Think of a file with one word on each line and the file is 1 MB. How long would it take to find a specific word in that file?

Let’s make this more concrete with some design details for this “database”:

  • A text file
  • One record == one word (space-delimited)
  • Duplicates are allowed
  • Supports insert, find, count, and sizeInBytes operations

This isn’t a very useful database, but it may inform us how far we can get without the advanced database magic of today. I want to study this in iterations. This is the first iteration.

I created two programs to assist with this:

  • A simple benchmarking program
  • A word generator that pulls articles from Wikipedia (to get “real” data and not made up data)
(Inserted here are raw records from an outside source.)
{"compound": "Ti6CN5", "space_group": "C2/m", "method": "PET-MAD-S 1.6 (machine-learned potential)", "K_0 [GPa]": 250}
{"compound": "Hg2SeTe", "space_group": "P3m1", "system": "(11-20) surface, 6.9 Å film", "method": "PET-OMat-S (machine-learned potential)", "remark": "doubtful: the cell's symmetry or starting geometry may have kept it from a lower structure", "E_surf [J/m²]": 0.08}
{"compound": "ZrTiN2 (zirconium titanium nitride)", "space_group": "P4/mmm", "method": "DFT-PBE", "lattice parameter a [angstrom]": 3.151, "lattice constant c [angstrom]": 4.438}
{"compound": "CdO", "space_group": "Fm-3m", "system": "(001) surface, 14.1 Å film", "method": "DFT-r2SCAN", "electron affinity (EA) [eV]": 4.74}
{"compound": "Th2SbN2", "space_group": "I4/mmm", "system": "bismuth substitutional on antimony, 1-in-5 doping, with -2% equibiaxial strain parallel to (001)", "method": "DFT-PBEsol", "lattice parameter a [angstrom]": 3.930, "lattice constant c [angstrom]": 13.94, "⟨d⟩ from the doped site to its 20 NNs [angstrom]": 3.821, "volume change per atom [%]": 0.461}
{"compound": "SnCSi6", "space_group": "P-42m", "system": "Sb substituting for Si (next to 1 C), 1 in 24", "method": "DFT (LDA)", "lattice parameter a [angstrom]": 5.320, "lattice constant c [angstrom]": 5.241, "mean distance between the dopant and the closest atom [angstrom]": 2.366, "volume change per atom [%]": 2.242}
{"compound": "Ti2NbCN2", "space_group": "P3m1", "method": "DFT-PBE", "lattice parameter a [angstrom]": 3.064, "lattice constant c [angstrom]": 7.519}
{"compound": "Ge2SSe", "space_group": "Pmc21", "system": "two-dimensional crystal, number of layers: 2", "method": "DFT (LDA)", "reciprocal of the direction-averaged inverse hole effective mass [mₑ]": 0.439}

I’m not going to get into the details of these programs but may later.

Implementation

To give a concrete idea of how this database works, here’s the implementation for the read operations:

public async Task<string> Find(string data)
{
    var lines = File.ReadLines(filePath);
    foreach (var line in lines)
    {
        if (line == data)
        {
            return line;
        }
    }

    return await Task.FromResult<string>(default);
}

public int GetCount()
{
    if (!File.Exists(filePath))
    {
        return 0;
    }

    var lines = File.ReadLines(filePath);
    var count = 0;

    foreach (var line in lines)
    {
        count++;
    }

    return count;
}

public long GetSizeInBytes()
{
    if (!File.Exists(filePath))
    {
        return 0;
    }

    var info = new FileInfo(filePath);
    return info.Length;
}

Before reading the next section, imagine how fast these functions are on a 1 MB file and a 1 GB file. See whether your intuition is within an order of magnitude of the results.

Benchmark results

I generated a 1 MB and a 1 GB database. For this iteration, I’m focused on read operations, not writes.

This is running on the following hardware:

i5-4670 3.4 GHz
16 GB RAM
Samsung 850 EVO SSD

1 MB:

Found 387,518 records in 33 ms
Found 10/10 CommonWords in 1 ms
Found 10/10 LessCommonWords in 27 ms
Found 0/10 NotWords in 344 ms

1 GB:

Found 136,812,515 records in 7062 ms
Found 10/10 CommonWords in 1 ms
Found 10/10 LessCommonWords in 27 ms
Found 0/10 NotWords in 70167 ms

Thoughts

I knew it would be faster than my intuition, but I’m still surprised we can loop over 387K lines in a file (not read into memory) in just 33ms. That’s incredible. Then in the 1 GB file, there are 353x more lines and it takes 214x as long. Not quite a linear increase but seems reasonable.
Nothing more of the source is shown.